Select, from the material below, each line with "VASP" in it.

★ ★ ★

Relaxed structures: Se

A uniaxial stress strained pure Se along [1-100]. Positive strain is tensile. The atoms and the rest of the lattice relaxed, so that the only stress is the imposed one.

Se (P3121), relaxed in optB88-vdW (CP2K) (doubtful: it relaxed to a cell whose proportions differ from the given one's by over 8%):
{"group": "P3_121", "cell": {"a": 4.24, "c": 5.177}, "sites": [["Se", "3a", 0, 0.2403, "2/3"]]}

Se (P3121), -0.75% uniaxial strain along [1-100], relaxed in HSE06+D3 (VASP):
{"group": "C2", "cell": {"a": 7.861, "b": 4.588, "c": 4.904, "beta": 90.27}, "sites": [["Se", "2a", 0, 0.7871, 0], ["Se", "4c", 0.1071, 0.1064, 0.3338]]}

Se (P3121), -0.75% uniaxial strain along [1-100], relaxed in rVV10 (our DFT code) (doubtful: it relaxed to a cell whose proportions differ from the given one's by over 8%):
{"group": "C2", "cell": {"a": 7.268, "b": 4.24, "c": 5.194, "beta": 90.2}, "sites": [["Se", "2a", 0, 0.7601, 0], ["Se", "4c", 0.1207, 0.1199, 0.3334]]}

Se (P3121), -0.75% uniaxial strain along [1-100], relaxed in r2SCAN+D3(BJ) (our DFT code) (doubtful: it relaxed to a cell whose proportions differ from the given one's by over 8%):
{"group": "C2", "cell": {"a": 7.436, "b": 4.341, "c": 5.025, "beta": 90.24}, "sites": [["Se", "2a", 0, 0.7739, 0], ["Se", "4c", 0.1137, 0.1131, 0.3335]]}

Se (P3121), -0.75% uniaxial strain along [1-100], relaxed in r2SCAN+rVV10 (our DFT code) (doubtful: it relaxed to a cell whose proportions differ from the given one's by over 8%):
{"group": "C2", "cell": {"a": 7.387, "b": 4.311, "c": 5.042, "beta": 90.23}, "sites": [["Se", "2a", 0, 0.7719, 0], ["Se", "4c", 0.1147, 0.114, 0.3335]]}

Se (P3121), -0.75% uniaxial strain along [1-100], relaxed in optB88-vdW (CP2K) (doubtful: it relaxed to a cell whose proportions differ from the given one's by over 8%):
{"group": "C2", "cell": {"a": 7.288, "b": 4.25, "c": 5.183, "beta": 90.2}, "sites": [["Se", "2a", 0, 0.7598, 0], ["Se", "4c", 0.1209, 0.1201, 0.3335]]}

Se (P3121), +0.75% uniaxial strain along [1-100], relaxed in HSE06+D3 (VASP):
{"group": "C2", "cell": {"a": 7.98, "b": 4.558, "c": 4.897, "beta": 90.15}, "sites": [["Se", "2a", 0, 0.2135, 0], ["Se", "4c", 0.106, 0.8932, 0.6668]]}

Se (P3121), +0.75% uniaxial strain along [1-100], relaxed in rVV10 (our DFT code) (doubtful: it relaxed to a cell whose proportions differ from the given one's by over 8%):
{"group": "C2", "cell": {"a": 7.378, "b": 4.217, "c": 5.18, "beta": 90.2}, "sites": [["Se", "2a", 0, 0.2405, 0], ["Se", "4c", 0.1195, 0.8797, 0.6667]]}

Se (P3121), +0.75% uniaxial strain along [1-100], relaxed in r2SCAN+D3(BJ) (our DFT code) (doubtful: it relaxed to a cell whose proportions differ from the given one's by over 8%):
{"group": "C2", "cell": {"a": 7.548, "b": 4.311, "c": 5.016, "beta": 90.23}, "sites": [["Se", "2a", 0, 0.2267, 0], ["Se", "4c", 0.1127, 0.8867, 0.6669]]}

Se (P3121), +0.75% uniaxial strain along [1-100], relaxed in r2SCAN+rVV10 (our DFT code) (doubtful: it relaxed to a cell whose proportions differ from the given one's by over 8%):
{"group": "C2", "cell": {"a": 7.498, "b": 4.282, "c": 5.032, "beta": 90.23}, "sites": [["Se", "2a", 0, 0.2286, 0], ["Se", "4c", 0.1137, 0.8857, 0.6668]]}

Se (P3121), +0.75% uniaxial strain along [1-100], relaxed in optB88-vdW (CP2K) (doubtful: it relaxed to a cell whose proportions differ from the given one's by over 8%):
{"group": "C2", "cell": {"a": 7.398, "b": 4.228, "c": 5.171, "beta": 90.19}, "sites": [["Se", "2a", 0, 0.2407, 0], ["Se", "4c", 0.1195, 0.8796, 0.6668]]}

Se (P3121), +1.5% uniaxial strain along [1-100], relaxed in HSE06+D3 (VASP):
{"group": "C2", "cell": {"a": 8.039, "b": 4.546, "c": 4.895, "beta": 90.31}, "sites": [["Se", "2a", 0, 0.2138, 0], ["Se", "4c", 0.1054, 0.8931, 0.667]]}

Se (P3121), +1.5% uniaxial strain along [1-100], relaxed in rVV10 (our DFT code) (doubtful: it relaxed to a cell whose proportions differ from the given one's by over 8%):
{"group": "C2", "cell": {"a": 7.433, "b": 4.206, "c": 5.173, "beta": 90.38}, "sites": [["Se", "2a", 0, 0.2408, 0], ["Se", "4c", 0.1189, 0.8796, 0.6668]]}

Se (P3121), +1.5% uniaxial strain along [1-100], relaxed in r2SCAN+D3(BJ) (our DFT code) (doubtful: it relaxed to a cell whose proportions differ from the given one's by over 8%):
{"group": "C2", "cell": {"a": 7.604, "b": 4.298, "c": 5.011, "beta": 90.45}, "sites": [["Se", "2a", 0, 0.2269, 0], ["Se", "4c", 0.1122, 0.8865, 0.667]]}

Se (P3121), +1.5% uniaxial strain along [1-100], relaxed in r2SCAN+rVV10 (our DFT code) (doubtful: it relaxed to a cell whose proportions differ from the given one's by over 8%):
{"group": "C2", "cell": {"a": 7.554, "b": 4.269, "c": 5.027, "beta": 90.45}, "sites": [["Se", "2a", 0, 0.2289, 0], ["Se", "4c", 0.1131, 0.8856, 0.667]]}

Se (P3121), +1.5% uniaxial strain along [1-100], relaxed in optB88-vdW (CP2K) (doubtful: it relaxed to a cell whose proportions differ from the given one's by over 8%):
{"group": "C2", "cell": {"a": 7.453, "b": 4.218, "c": 5.164, "beta": 90.38}, "sites": [["Se", "2a", 0, 0.241, 0], ["Se", "4c", 0.1189, 0.8795, 0.6669]]}

Se (P3121), +1.5% uniaxial strain along [1-100], other dimensions held, relaxed in HSE06+D3 (VASP):
{"group": "C2", "cell": {"a": 8.04, "b": 4.573, "c": 4.9, "beta": 90.0}, "sites": [["Se", "2a", 0, 0.7871, 0], ["Se", "4c", 0.1051, 0.1064, 0.3337]]}

Se (P3121), +1.5% uniaxial strain along [1-100], other dimensions held, relaxed in rVV10 (our DFT code) (doubtful: it relaxed to a cell whose proportions differ from the given one's by over 8%):
{"group": "C2", "cell": {"a": 7.433, "b": 4.228, "c": 5.187, "beta": 90.0}, "sites": [["Se", "2a", 0, 0.7604, 0], ["Se", "4c", 0.1183, 0.1198, 0.3338]]}

Se (P3121), +1.5% uniaxial strain along [1-100], other dimensions held, relaxed in r2SCAN+D3(BJ) (our DFT code) (doubtful: it relaxed to a cell whose proportions differ from the given one's by over 8%):
{"group": "C2", "cell": {"a": 7.604, "b": 4.326, "c": 5.021, "beta": 90.0}, "sites": [["Se", "2a", 0, 0.7742, 0], ["Se", "4c", 0.1116, 0.1129, 0.3337]]}

Se (P3121), +1.5% uniaxial strain along [1-100], other dimensions held, relaxed in r2SCAN+rVV10 (our DFT code) (doubtful: it relaxed to a cell whose proportions differ from the given one's by over 8%):
{"group": "C2", "cell": {"a": 7.554, "b": 4.297, "c": 5.037, "beta": 90.0}, "sites": [["Se", "2a", 0, 0.7723, 0], ["Se", "4c", 0.1125, 0.1139, 0.3337]]}

Se (P3121), +1.5% uniaxial strain along [1-100], other dimensions held, relaxed in optB88-vdW (CP2K) (doubtful: it relaxed to a cell whose proportions differ from the given one's by over 8%):
{"group": "C2", "cell": {"a": 7.454, "b": 4.24, "c": 5.177, "beta": 90.0}, "sites": [["Se", "2a", 0, 0.7603, 0], ["Se", "4c", 0.1183, 0.1199, 0.3337]]}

★ ★ ★

## [ANSWER SECTION]
Se (P3121), -0.75% uniaxial strain along [1-100], relaxed in HSE06+D3 (VASP):
Se (P3121), +0.75% uniaxial strain along [1-100], relaxed in HSE06+D3 (VASP):
Se (P3121), +1.5% uniaxial strain along [1-100], relaxed in HSE06+D3 (VASP):
Se (P3121), +1.5% uniaxial strain along [1-100], other dimensions held, relaxed in HSE06+D3 (VASP):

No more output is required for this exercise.